# What you have to do:
According to the abstract on soft nanostructured films, what type of films are obtained once the aqueous dispersion has been dried?

Soft Nanostructured Films with an Ultra-Low Volume Fraction of Percolating Hard Phase

Soft Nanostructured Films with an Ultra-Low Volume Fraction of Percolating Hard Phase

In this study, aqueous emulsion polymerization of n-butyl acrylate is performed in batch conditions without surfactants using a poly(acrylic acid)-trithiocarbonate macro-RAFT agent to control the polymerization and to stabilize the emulsion.

According to the polymerization-induced self-assembly (PISA) approach, well-defined amphiphilic PAA-b-PBA diblock copolymers form and self-assemble during synthesis to yield highly stable core-shell particles with an extremely thin hard PAA shell. For the first time, we report here the specific properties of films obtained from these particular latexes. After drying the aqueous dispersion, tough and transparent films are obtained. Although the films are not chemically cross-linked, they do not dissolve in good solvents for PBA. Moreover, they remain transparent even after immersion in water. Rheology shows that the films are both stiff and ductile, thanks to the nanostructured but very low volume fraction (less than 3 wt%) of PAA forming a percolating network in the soft PBA. Compared with conventional core-shell-based films, this approach affords for the first time a route to a thin percolating honeycomb nanostructure with a sharp and strong interface between the two phases. The versatility of the synthetic procedure opens perspectives for a large range of functional materials.

# Provided material:

DFT (r2SCAN) run on half-Heusler TiIrAs [#216] (remark: signs depend on the cell's orientation) finished: piezoelectric coefficient e14 = -0.41 C/m²
r2SCAN+U and HSE06 run on Ag2NiVS4 [#111] (remark: signs depend on the cell's orientation) finished: piezoelectric coefficient e14 = 0.04 C/m², piezoelectric coefficient e36 = 0.01 C/m²
DFT (r2SCAN) run on orthorhombic BWO [#29] (remark: signs depend on the cell's orientation) finished: piezoelectric coefficient e15 = -3.27 C/m², piezoelectric coefficient e24 = 0.23 C/m², piezoelectric coefficient e31 = -2.28 C/m², piezoelectric coefficient e32 = -0.99 C/m², piezoelectric coefficient e33 = -3.30 C/m²
r2SCAN and HSE06 run on CuMnGaS3 [#8] (remark: signs depend on the cell's orientation) finished: piezoelectric coefficient e31 = 0.04 C/m², piezoelectric coefficient e32 = -0.06 C/m², piezoelectric coefficient e33 = -0.16 C/m², piezoelectric coefficient e35 = -0.09 C/m²
r2SCAN+rVV10 and r2SCAN run on BaSrMgBi2 [#36] (remark: signs depend on the cell's orientation) finished: piezoelectric coefficient e15 = 0.07 C/m², piezoelectric coefficient e24 = 0.21 C/m², piezoelectric coefficient e31 = 0.03 C/m², piezoelectric coefficient e32 = 0.52 C/m², piezoelectric coefficient e33 = -0.71 C/m²
DFT (r2SCAN) run on AgHgAsS3 [Cc] (remark: signs depend on the cell's orientation) finished: piezoelectric coefficient e11 = 0.15 C/m², piezoelectric coefficient e12 = 0.07 C/m², piezoelectric coefficient e13 = 0.06 C/m², piezoelectric coefficient e15 = 0.14 C/m², piezoelectric coefficient e24 = 0.07 C/m², piezoelectric coefficient e26 = 0.06 C/m²
DFT (r2SCAN) run on ordered In0.75Ga0.25P [#215] (remark: signs depend on the cell's orientation) finished: piezoelectric coefficient e14 = -0.04 C/m²
DFT (r2SCAN) run on strontium trisulfide (SrS3) [#113] (remark: signs depend on the cell's orientation) finished: piezoelectric coefficient e14 = -0.38 C/m², piezoelectric coefficient e36 = -0.43 C/m²
DFT (r2SCAN) run on lanthanum disilicate (La2Si2O7) [#1] (remark: signs depend on the cell's orientation) finished: piezoelectric coefficient e31 = -0.07 C/m², piezoelectric coefficient e32 = 0.16 C/m², piezoelectric coefficient e33 = 0.42 C/m², piezoelectric coefficient e34 = 0.24 C/m², piezoelectric coefficient e35 = -0.08 C/m², piezoelectric coefficient e36 = 0.05 C/m²
r2SCAN+rVV10 and r2SCAN run on InSe3 [#1] (remark: signs depend on the cell's orientation) finished: piezoelectric coefficient e21 = -0.01 C/m², piezoelectric coefficient e22 = -0.19 C/m², piezoelectric coefficient e23 = 0.09 C/m², piezoelectric coefficient e24 = -0.08 C/m², piezoelectric coefficient e25 = -0.10 C/m², piezoelectric coefficient e26 = -0.13 C/m²
r2SCAN+rVV10 and r2SCAN run on YAlSe3 [#6] (remark: signs depend on the cell's orientation) finished: piezoelectric coefficient e31 = -0.07 C/m², piezoelectric coefficient e32 = 0.22 C/m², piezoelectric coefficient e33 = 0.16 C/m², piezoelectric coefficient e35 = 0.05 C/m²
DFT (r2SCAN) run on YCuSeS [#156] (remark: signs depend on the cell's orientation) finished: piezoelectric coefficient e15 = -0.21 C/m², piezoelectric coefficient e22 = 0.22 C/m², piezoelectric coefficient e31 = -0.09 C/m², piezoelectric coefficient e33 = -0.02 C/m²
r2SCAN and HSE06 run on V4O5(AsO4)2 [#1] (remark: signs depend on the cell's orientation) finished: piezoelectric coefficient e21 = 0.18 C/m², piezoelectric coefficient e22 = -0.15 C/m², piezoelectric coefficient e23 = -0.15 C/m², piezoelectric coefficient e24 = 0.12 C/m², piezoelectric coefficient e25 = -0.20 C/m², piezoelectric coefficient e26 = -0.03 C/m²
DFT (r2SCAN) run on PbB5O7F3 [#36] (remark: signs depend on the cell's orientation) finished: piezoelectric coefficient e15 = -0.09 C/m², piezoelectric coefficient e24 = -0.01 C/m², piezoelectric coefficient e31 = -0.13 C/m², piezoelectric coefficient e32 = 0.14 C/m², piezoelectric coefficient e33 = 0.45 C/m²
DFT (r2SCAN) run on LiMgAs [F-43m] (remark: signs depend on the cell's orientation) finished: piezoelectric coefficient e14 = -0.09 C/m²
r2SCAN+rVV10 and r2SCAN run on MgZnTe2 [P-4m2] (remark: signs depend on the cell's orientation) finished: piezoelectric coefficient e15 = -0.06 C/m², piezoelectric coefficient e31 = -0.04 C/m²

Simulation summary

1. PtPdVSi (space group No. 26): LAK N(E) within ~0.2 eV of EF 0.440 states/eV per atom, spin polarization P close to the Fermi level -4.75 %, highest spin magnetic moment among all atomic sites 1.979 μ_B
2. LiCd3 (space group No. 194): rSCAN (remark: doubtful) N(E) within ~0.2 eV of EF 0.273 states/eV per atom
3. SbO2 (antimony(III,V) oxide) (space group No. 225): DFT-PBE N(E) within ~0.2 eV of EF 0.545 states/eV per atom, average Fermi velocity 3.388 10⁵ m/s, energy relative to the C2/c phase 280.8 meV atom⁻¹
4. TaTiWMo (space group No. 59), uniaxially strained by +3% along [100], zero transverse strain: DFT (r2SCAN) N(E) within ~0.2 eV of EF 0.988 states/eV per atom, strain energy per atom 13.12 meV atom⁻¹, uniaxial stress σ (positive in tension) 8.806 GPa
5. Pb2NCl (space group No. 115): DFT (LDA) N(E) within ~0.2 eV of EF 0.480 states/eV per atom, average Fermi velocity 3.457 10⁵ m/s
6. PbZnTe2 (space group No. 166): DFT-PBE N(E) within ~0.2 eV of EF 0.196 states/eV per atom, average Fermi velocity 6.034 10⁵ m/s
7. V2MoRu (space group No. 225), P = 6 GPa: SCAN N(E) within ~0.2 eV of EF 0.391 states/eV per atom
8. WIrO4 (space group No. 65): DFT-PBE N(E) within ~0.2 eV of EF 0.261 states/eV per atom
9. PdPtGeSi (space group Pm), -2% biaxial strain in the (001) plane: DFT-PBEsol N(E) within ~0.2 eV of EF 0.257 states/eV per atom, strain energy per atom 9.746 meV atom⁻¹, mean in-plane normal stress in the tension-positive convention -5.003 GPa
10. TiInO3 (space group No. 161): MS2 N(E) within ~0.2 eV of EF 0.551 states/eV per atom
11. Cu3Au-type Pt3Zn: PBE+rVV10L N(E) within ~0.2 eV of EF 0.890 states/eV per atom, average Fermi velocity 4.331 10⁵ m/s
12. MoAg (space group No. 65), uniaxially strained by +2% along [001], zero transverse strain: DFT (LDA) N(E) within ~0.2 eV of EF 0.684 states/eV per atom, average Fermi velocity 5.538 10⁵ m/s
13. fluorite-type Al2Cu (space group No. 225), P = 5 GPa: PBE+D3 N(E) within ~0.2 eV of EF 0.273 states/eV per atom, average Fermi velocity 11.55 10⁵ m/s
14. SrNi2Ge2 (space group I4/mmm): vdW-DF-cx N(E) within ~0.2 eV of EF 0.648 states/eV per atom
15. cubic lanthanum cobalt oxide, P = 3 GPa: DFT-PBEsol N(E) within ~0.2 eV of EF 0.816 states/eV per atom, spin polarization P close to the Fermi level -78.80 %, highest spin magnetic moment among all atomic sites 1.208 μ_B
16. NaY2ScS4 (space group No. 12), ε_[010] = -3%, uniaxial: DFT (r2SCAN) (remark: doubtful: the average over energy may be far from the value at the Fermi level itself, and can even change the other way) N(E) within ~0.2 eV of EF 0.344 states/eV per atom
17. D022 Mn3Ga (space group No. 139), ε_[100] = +3%, uniaxial: DFT-PBEsol N(E) within ~0.2 eV of EF 0.825 states/eV per atom, average Fermi velocity 2.843 10⁵ m/s, spin polarization P close to the Fermi level -47.14 %, highest spin magnetic moment among all atomic sites 2.484 μ_B, strain energy per atom 1.788 meV atom⁻¹, uniaxial stress σ (positive in tension) 2.060 GPa; vs experiment: unstrained Mn3Ga (I4/mmm): ordered moment 2 μB (powder, for Mn, neutron diffraction)
18. ZrWC2 (space group No. 25), ε_[001] = -1%, uniaxial: WC N(E) within ~0.2 eV of EF 0.751 states/eV per atom, average Fermi velocity 2.955 10⁵ m/s
19. SbAlNP (space group No. 156): DFT-PBEsol (remark: doubtful) N(E) within ~0.2 eV of EF 0.058 states/eV per atom
20. In2ScAlO6 (space group P4/mmm), on the lattice of La2ScAlO6: DFT-PBEsol N(E) within ~0.2 eV of EF 0.380 states/eV per atom
21. ZrPdSi2 (space group Pmn21), +2% uniaxial strain along [001]: DFT-PBEsol N(E) within ~0.2 eV of EF 0.286 states/eV per atom, strain energy per atom 3.715 meV atom⁻¹, uniaxial stress σ (positive in tension) 3.719 GPa
22. In2TiMoO6 (space group No. 123), constrained to the Li2TiMoO6 lattice: DFT (r2SCAN) (remark: doubtful) N(E) within ~0.2 eV of EF 0.457 states/eV per atom
23. Ru2IrNi (space group P2/m), at 10 GPa: DFT (LDA) N(E) within ~0.2 eV of EF 1.137 states/eV per atom, average Fermi velocity 4.120 10⁵ m/s
24. SnGeSi3 (space group No. 160), (0001)-plane biaxial strain: +1%: DFT-PBE N(E) within ~0.2 eV of EF 0.035 states/eV per atom, strain energy per atom 2.249 meV atom⁻¹, mean in-plane normal stress in the tension-positive convention 1.490 GPa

# Output of the task:
Tough and transparent films.